### Problem details
Throughout the listing below, copy each line containing "thermal".

··· Input records

DFT results

Formula; Symmetry; System; Method; Remark; Result; expt.
Ru₂Ga₂Ge; No. 164; -; HSE06; -; DOS near E_F (about ±0.2 eV) 0.392 states/eV per atom; -
HfTiRu₂; No. 225; +2.4% (001) biaxial strain, out-of-plane dimension fixed; HSE06; doubtful; mean magnitude of the group velocity on the Fermi surface 4.920 10⁵ m/s; -
Sc2Sb; P4/nmm; -; PBEsol; -; electrical resistivity at 300 K 40.4 micro-ohm cm; -
ScZnGaAl; No. 47; -; mBEEF; -; heat of formation -0.48 eV/atom; -
NiAs-type CrTe; -; -; BEEF-vdW; -; "DOS near E_F (about ±0.2 eV) 0.409 states/eV per atom; mean magnitude of the group velocity on the Fermi surface 3.980 10⁵ m/s; spin polarization P close to the Fermi level 90.45 %; maximum spin magnetic moment on a single atom 3.798 μB"; ordered moment 2.45 μB (NiAs type, for Cr)
ZrTi₂ZnIn₂; No. 139; -; HSE06; -; V/N 18.8 Å^3/atom; -
gamma-CsPbI₃; -; (001) biaxial strain, ε = -1%; PBEsol+D3; -; theoretical minimum direct band gap 2.538 eV; -
thortveitite (Sc₂Si₂O₇); No. 12; (100) biaxial strain, ε = +3%; DD-RSH-CAM; -; theoretical E_gap 8.61 eV; -
Mn2OSe; P3m1; at 1 GPa; r2SCAN; without LO-TO splitting; highest Γ-point phonon frequency 455 cm-1; -
HfSiO₄; No. 141; -; PET-MAD-S 1.6 (machine-learned potential); -; "lattice thermal conductivity (κ_xx + κ_yy + κ_zz)/3 at room temperature 21.00 W/(m·K); 300 K lattice thermal conductivity (LTC) transverse to the c axis 19.00 W/(m·K); lattice thermal conductivity in the c direction at room temperature 25.02 W/(m·K); Tr(κ_L)/3 at room temperature with zero isotopic mass variance 21.17 W/(m·K)"; thermal conductivity 13.3 W/(m K) (polycrystal, 97.6% dense, 303 K, laser flash and hot disk), thermal conductivity 11 W/(m K) (polycrystal, 295 K)
K2YO6I; Fm-3m; -; r2SCAN; -; conduction-band effective mass 0.55 m₀; -
In₃GaSb₄; No. 121; -; PBEsol; -; B_0 45 GPa; -
AuGaTe₂; No. 1; -; PET-OMat-S+D3(BJ) (machine-learned potential); without LO-TO splitting; highest Γ-point phonon frequency 235 cm-1; -
TiPtS2Se2; P-3m1; -; HSE06+D3(BJ); doubtful; theoretical minimum direct band gap 0.456 eV; -
zinc-blende BP; F-43m; -; r2SCAN; -; "Hill shear modulus 175.4 GPa; modulus of elasticity (Hill average) 391.7 GPa; elastic stiffness coefficient c11 363.6 GPa; elastic stiffness coefficient c12 73.59 GPa; elastic stiffness coefficient c44 199.2 GPa; ν_H 0.117"; shear modulus 136 GPa, Young's modulus 324 GPa, C11 315 GPa (293 K), C12 100 GPa (zincblende, 298 K, Brillouin scattering), C44 160 GPa (zincblende, 298 K, Brillouin scattering), Poisson's ratio 0.15 (polycrystal, derived from nanoindentation modulus and X-ray bulk modulus)
CdZn₂STe₂; No. 119; uniaxial strain ∥ [001]: +1.5%; HSE06; without LO-TO splitting; highest Γ-point phonon frequency 257 cm-1; -
PtSeTe; P-3m1; -; optB88-vdW; without LO-TO splitting; highest Γ-point phonon frequency 199 cm-1; -
BiAlF6; R-3; at 4 GPa; PET-MAD-S 1.6 (machine-learned potential); -; min. optical phonon freq. at Γ (imag. as negative) 99.20 cm-1; -
AlGa₃Se₈; No. 1; -; r²SCAN+D3(BJ); -; heat of formation -0.55 eV/atom; -
Li₂H₆PtO₆; No. 147; (0001) biaxial strain, ε = -2.25%; rVV10; -; V/N 7.3 Å^3/atom; -
Mg₃BN₃; No. 176; -; PBEsol; -; "longitudinal wave speed c_L in a polycrystal 9.407 km s⁻¹; polycrystalline transverse sound velocity 5.573 km s⁻¹; θ_D^el 850.9 K"; -
MnCo₂Zn₄; No. 166; lattice parameters set to MnCo₂Al₄ values; r2SCAN; doubtful: the cells may differ in a second way, such as a distortion that only some of them made, so their differences needn't come from the stated change; min. optical phonon freq. at Γ (imag. as negative) 98.03 cm-1; -
SrMg₂Bi₂; No. 139; -; SCAN; -; heat of formation -0.61 eV/atom; -
WN₂; No. 187; (101̄0) biaxial strain, ε = +2.4%; WC; -; "strain energy per atom 28.23 meV atom⁻¹; mean in-plane normal stress in the tension-positive convention 19.27 GPa"; -
Mg₂Zn₂S₃Se; No. 156; -; HSE06; -; "density ρ 3.319 g/cc; mean nearest-neighbor separation 2.391 Å; lattice parameter a 3.980 Å; c 12.93 Å; mean Zn-site bond distance (CN = 4) 2.412 Å"; -
KLi₂Sb; No. 38; -; CAM-B3LYP; -; V/N 29.6 Å^3/atom; -
Hf3TaSe6Te2; P2/m; -; r²SCAN+D3(BJ); -; mean Ta-site bond distance (CN = 6) 2.740 Å; -
ZrZnSb₂; No. 38; lattice parameters set to ZrAlSb₂ values; HSE06; -; theoretical E_gap 0.00 eV; -
Sc₄PdAu₃Ag₄; No. 44; -; r2SCAN; -; V/N 18.2 Å^3/atom; -
Nb₅VIn₂; No. 139; -; PET-OMAD-S (machine-learned potential); -; min. optical phonon freq. at Γ (imag. as negative) 70.88 cm-1; -
InAl2P3; I-4m2; -; PET-OMAD-S (machine-learned potential); -; "lattice thermal conductivity (κ_xx + κ_yy + κ_zz)/3 at room temperature 27.80 W/(m·K); 300 K lattice thermal conductivity (LTC) transverse to the c axis 32.63 W/(m·K); Tr(κ_L)/3 at room temperature with zero isotopic mass variance 27.86 W/(m·K)"; -
Co₂RhAl₃; No. 123; -; mBEEF; -; magnetization M 0.09 μB/atom; -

······

### Reply
HfSiO₄; No. 141; -; PET-MAD-S 1.6 (machine-learned potential); -; "lattice thermal conductivity (κ_xx + κ_yy + κ_zz)/3 at room temperature 21.00 W/(m·K); 300 K lattice thermal conductivity (LTC) transverse to the c axis 19.00 W/(m·K); lattice thermal conductivity in the c direction at room temperature 25.02 W/(m·K); Tr(κ_L)/3 at room temperature with zero isotopic mass variance 21.17 W/(m·K)"; thermal conductivity 13.3 W/(m K) (polycrystal, 97.6% dense, 303 K, laser flash and hot disk), thermal conductivity 11 W/(m K) (polycrystal, 295 K)
InAl2P3; I-4m2; -; PET-OMAD-S (machine-learned potential); -; "lattice thermal conductivity (κ_xx + κ_yy + κ_zz)/3 at room temperature 27.80 W/(m·K); 300 K lattice thermal conductivity (LTC) transverse to the c axis 32.63 W/(m·K); Tr(κ_L)/3 at room temperature with zero isotopic mass variance 27.86 W/(m·K)"; -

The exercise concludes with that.